Amnesty International Australia urges universities to protect students’ right to protest

In response to universities’ orders to dismantle Gaza Solidarity encampments, Amnesty International Australia urges universities to protect and support students’ rights to peaceful and safe protest on campus.

Amnesty International Australia stands in solidarity with student protests and urges universities to uphold their campuses as spaces where freedom of expression, academic freedom, and the right to peaceful assembly are embraced, safeguarded, and protected.

“University campuses should be spaces for academic freedom, open debate, and the right to protest,” says Mohamed Duar, Occupied Palestinian Territories Spokesperson.

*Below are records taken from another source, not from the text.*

DFT results

| Formula | Symmetry | Case | measured | Method | Remark | Result |
|---|---|---|---|---|---|---|
| HfRhPdCu | #47 | - | - | r2SCAN+D3(BJ)-ATM | - | computed energy gap 0.00 eV |
| NaLiSO4 (lithium sodium sulfate) | #82 | fixed NaLiSeO4 cell | - | DFT-PBEsol | without LO-TO splitting | top zone-centre optical mode 1072 cm-1 |
| ordered YScSe1.5S0.5 | #6 | (001) biaxial strain, ε = -3% | - | mBEEF | - | computed energy gap 0.00 eV |
| BaCd2AgGe | I4mm | - | - | DFT-r2SCAN | - | phonon-limited basal-plane resistivity at 300 K 24.33 μΩ cm; phonon-limited resistivity along the c axis at 300 K 16.04 μΩ cm; total EPC strength λ 0.363; electronic mean free path at T = 300 K 9.477 nm |
| ordered Ga0.4Al0.6N | #160 | (0001) biaxial strain, ε = -3.6% | Ga0.4Al0.6N (alloy, wurtzite, P63mc): band gap 4.72 eV (film, 295 K, optical transmission) | mBJ | - | computed energy gap 4.00 eV |
| LiSe | #2 | - | - | DFT-PBEsol | - | computed smallest direct gap 0.789 eV |
| CaPdN | P42/mmc | on the lattice of CaNiN | - | DFT-HSE06 | - | density of states N(E) averaged over approximately EF ± 0.2 eV 0.234 states/eV per atom |
| Bi8Pd3Rh | #12 | - | - | PET-MAD-S 1.6 (machine-learned potential) | - | atomic volume 25.8 Å³/atom |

Compound, Space group, observed, Method, Result
tetragonal Li2BeO2, No. 137, -, HSE06, "calculated smallest direct band-gap energy Eg,dir 7.20 eV"
orthorhombic Al2ZrO5, No. 63, -, HSE06, "calculated smallest direct band-gap energy Eg,dir 3.75 eV; calculated SOC-corrected band gap 3.45 eV"
monoclinic Li5Fe3Zr2Ti2O15, No. 15, -, HSE06, "calculated smallest direct band-gap energy Eg,dir 3.23 eV"
orthorhombic MgSb2S4, No. 55, -, HSE06, "calculated smallest direct band-gap energy Eg,dir 2.26 eV"
Cu2Zr2O5, P-1, -, r²SCAN, "calculated smallest direct band-gap energy Eg,dir 0.47 eV"
monoclinic RuSF2, No. 4, -, r2SCAN+rVV10, "calculated smallest direct band-gap energy Eg,dir 0.09 eV"
monoclinic CsRbSrSi4, No. 4, -, HSE06, "calculated smallest direct band-gap energy Eg,dir 2.01 eV; calculated SOC-corrected band gap 1.91 eV"
monoclinic MgVO2, No. 14, -, HSE06, "calculated smallest direct band-gap energy Eg,dir 2.67 eV"
triclinic Rb5GeO3(NH)(NH2), No. 2, -, B3LYP, "calculated smallest direct band-gap energy Eg,dir 3.30 eV; density 3.54 g/cm^3"
tetragonal Ba2OSe, No. 129, -, HSE06, "calculated smallest direct band-gap energy Eg,dir 3.03 eV"
monoclinic Mg3IrO6, No. 14, -, HSE06, "calculated smallest direct band-gap energy Eg,dir 1.53 eV"
monoclinic MgSn(AsO4)2, No. 12, -, HSE06, "calculated smallest direct band-gap energy Eg,dir 3.70 eV"
monoclinic ordered Mg0.4Cd0.6S, No. 12, -, HSE06, "calculated smallest direct band-gap energy Eg,dir 2.25 eV; calculated SOC-corrected band gap 1.73 eV"
rhombohedral PdTe6O13, No. 148, -, HSE06+D3, "calculated smallest direct band-gap energy Eg,dir 3.37 eV; density 6.28 g/cm^3; ΔE vs. competing phases 48 meV atom⁻¹"
Li2BeTiO4, I-4, -, r²SCAN, "calculated smallest direct band-gap energy Eg,dir 5.49 eV"
orthorhombic FeSnSe3, No. 21, -, HSE06+D3, "calculated smallest direct band-gap energy Eg,dir 1.96 eV; density 5.29 g/cm^3"
rhombohedral La2HfO4, No. 160, -, r²SCAN, "calculated smallest direct band-gap energy Eg,dir 0.24 eV"
orthorhombic YBiIn2O6, No. 73, -, r2SCAN+rVV10, "calculated smallest direct band-gap energy Eg,dir 2.19 eV"
rhombohedral NaIrO2, No. 166, -, r2SCANh, "calculated smallest direct band-gap energy Eg,dir 3.16 eV; density 9.36 g/cm^3; ΔE vs. competing phases 15 meV atom⁻¹"
monoclinic Ba3IrO5, No. 15, -, r2SCAN+rVV10, "calculated smallest direct band-gap energy Eg,dir 0.34 eV"
orthorhombic Ag2MgHfO4, No. 58, -, HSE06, "calculated smallest direct band-gap energy Eg,dir 3.27 eV; calculated SOC-corrected band gap 3.22 eV"
tetragonal Sr2TiGeO6, No. 141, -, HSE06, "calculated smallest direct band-gap energy Eg,dir 3.93 eV; calculated SOC-corrected band gap 3.91 eV"
monoclinic Ag2CuF6, No. 14, -, PBE0, "calculated smallest direct band-gap energy Eg,dir 3.52 eV; density 5.26 g/cm^3; ΔE vs. competing phases 27 meV atom⁻¹"
monoclinic NaLiCdSnS4, No. 7, -, HSE06, "calculated smallest direct band-gap energy Eg,dir 3.26 eV"
tetragonal ordered Rb0.5Li0.5NO3, No. 115, -, HSE06, "calculated smallest direct band-gap energy Eg,dir 5.44 eV"
rhombohedral KBa3Ir2NbO12, No. 160, -, HSE06, "calculated smallest direct band-gap energy Eg,dir 1.90 eV"
MgIn2SnP4, I-42m, -, HSE06, "calculated smallest direct band-gap energy Eg,dir 1.81 eV"
orthorhombic Ca2Sc2O5, No. 63, -, HSE06, "calculated smallest direct band-gap energy Eg,dir 5.07 eV"
rhombohedral Y2ScO3N, No. 160, -, HSE06, "calculated smallest direct band-gap energy Eg,dir 3.88 eV"
triclinic Li2MoTe3, No. 1, -, r²SCAN, "calculated smallest direct band-gap energy Eg,dir 0.94 eV"
HP-bismuth trioxide, -, "Bi2O3 (β, tetragonal, P-421c): band gap 2.58 eV", HSE06, "calculated smallest direct band-gap energy Eg,dir 2.46 eV"
monoclinic PtGaAlO5, No. 13, -, r²SCAN, "calculated smallest direct band-gap energy Eg,dir 1.92 eV"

“Gaza Solidarity encampments situated on university campuses are peaceful, and must be protected, safeguarded, and embraced. They display the right of student protestors to exercise their fundamental human rights whilst fostering a sense of community and solidarity with Gaza, particularly in their calls for university divestment. This solidarity across the World has been so widespread that it has been acknowledged by the civilians in Gaza who are in the most horrific of circumstances surviving a humanitarian catastrophe for over seven months.

“Students have every right to protest how their tuition fees are allocated, and universities should respect and support these expressions of freedom of expression.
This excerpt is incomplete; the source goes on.